The New Yorker Is Being Accused Of Calling Ben Affleck Fat
It’s truly a tough time to be Matt Damon and Ben Affleck. In the 90’s they were two of our favorite whites — hot, young, and toting around Oscars with boyish virility. Now Matt is a wash-up, declaiming on feminism he knows not and anchoring movies that disappoint critics and viewers alike. It’s no longer possible to imagine Sarah Silverman writing a song about having sex with him. She’s too relevant.
And Ben, well, the Yiddish word “shleperdike” comes to mind. He appears to have successfully disappeared into a permanent opposite-of-Batman alias. Divorced and the subject of a back-tattoo conspiracy, he mostly appears forlorn in paparazzi shots, with various nicotine delivery systems drooping out of his mouth.
It doesn’t help that both of them have famous exes who are thriving — Matt’s ex-girlfriend Minnie Driver is reemerging as a prominent voice in the #MeToo movement and the star of a watershed TV show. And Ben Affleck’s ex-wife movie star Jennifer Garner appears to have formally transmogrified into the forever-30-something wax museum version of herself. She is currently starring in a hit movie and is also the subject of a mega-popular meme.
So this week when the New Yorker published “The Great Sadness Of Ben Affleck,” a brief piece by Naomi Fry on the schleppy-Batman’s hulking back-tattoo and apparent despondence, it was certainly sad. Fry wrote about the outward evolution of Affleck that found him, at 45 years-old, standing on a beach under cloud cover in a towel the size of a bathmat. In the image Affleck stares mournfully at the horizon like an version of alternate Odysseus who has decided that life with the Phaeacians will have to do. Fry observes, to the offense of many Internet denizens:
His gut is pooching outward in a way that, in a more enlightened country like, say, France, would perhaps be considered virile, not unlike the lusty Gérard Depardieu in his prime but, in fitness-fascist America, tends to read as Homer Simpsonesque. A blue-gray towel is wrapped protectively around his midsection—recalling a shy teen at the local pool.
Fry’s observations are fairly gentle. And subversive, if you compare the rare objectification of Affleck with the constant objectification of his female peers in Hollywood. Regardless, I think we can all agree that there is nothing wrong with being fat, which is what Fry is accused of calling Affleck. But there is something wrong with getting a sprawling back tattoo.
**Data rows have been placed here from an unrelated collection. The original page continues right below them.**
Estimates from a network trained on simulations for known or invented materials:

formula  symmetry  case  method  remark  result
Na2S2O7  Imma  -  ML-DFT (r2SCAN)  without LO-TO splitting  highest optical phonon frequency at Γ 1294 cm^-1
a-SiO2/(Be,V)O_x/a-HfO2 (Be:V = 75:25 in the interlayer)  -  -  ML-DFT (r2SCAN)  a learned potential made the glass; this method failed a lab check; the HfO2 is largely crystalline  gate threshold voltage shift 0.089 V
ScCu2In6  Immm  -  ML-DFT (r2SCAN)  -  predicted E_gap 0.00 eV
Ca2CrNbO6  I4/m  neutral Ca vacancy defect, Ca-rich  ML-r2SCAN+U  -  formation energy 7.63 eV
CaSiB (20-23)  P-6m2  -  ML-DFT (PBEsol)  -  work function Φ 3.37 eV
Ag2CdTiS4  I-42m  Cd vacancy defect, in the growth that favours it most  ML-r2SCAN with HSE06 band edges  further charges may be stable  formation energy (E_F = E_g/2) 1.07 eV
tetragonal RuIn3 (001) on rhombohedral NaRhO2 (0001)  -  -  ML-r2SCAN+rVV10  this method failed a lab check  W_sep 1.22 J/m2
amorphous Mg0.61Si0.33K0.06O1.3  -  -  ML-DFT (r2SCAN)  a learned potential made the glass  ε_s 8.0
C15H13N3O4 (001)  P21  -  ML-RPBE  -  energy of adsorption of OH (GGA-RPBE) 1.25 eV
Mg6Ti8N7  P-3m1  -  ML-DFT (r2SCAN)  -  shear modulus 74 GPa
face-centered cubic Pt  -  dilute Mo solute  ML-DFT (r2SCAN)  -  solution energy relative to the elemental solute -1.81 eV
Nd3MnGaS7  P63  Mn vacancy defect  ML-hybrid DFT (HSE06)  further charges may be stable; 4f levels left out  ε(0/+) − E_v 0.22 eV
amorphous Ge0.9Si0.1O2 on GaN  -  -  ML-r2SCAN with hybrid band edges  a learned potential made the glass; this method failed a lab check  electron tunneling barrier 1.14 eV
Sr6BiO8 (311)  Fm-3m  -  an ML model of the study of adsorption in HSE06+D4 (starting from r2SCAN's structures)  -  adsorption energy E_ads of OH calculated using HSE06 with the D4 dispersion correction -0.45 eV
vanadium pentoxide (001) with a nickel (001) overlayer  -  -  ML-r2SCAN+rVV10  this method failed a lab check  W_sep 1.50 J/m2
thallium contact on Ga2AsSb (001)  -  -  ML-r2SCAN with HSE06 band edges  this method failed a lab check  barrier height Φ_Bn 0.30 eV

And there is something much more wrong, and telling, with the contrast between the golden Affleck of days past and the current Affleck who in post-#MeToo days appears to be living like the rest of us have been all these years — a little tired, a little vulnerable, and a little fat. “We’ve been living in a world run by Afflecks for so long,” says Fry. “Will we even know ourselves when they’re gone?”
I think we’ll know ourselves better when we know who Affleck’s successors are — not by the size of their bodies or the luridness of their back tattoos — we will recognize the entertainment icons who emerge in his and Damon’s wake because they will be people who have always fit in in the world of #MeToo.
And they won’t make movies like “Batman v. Superman.”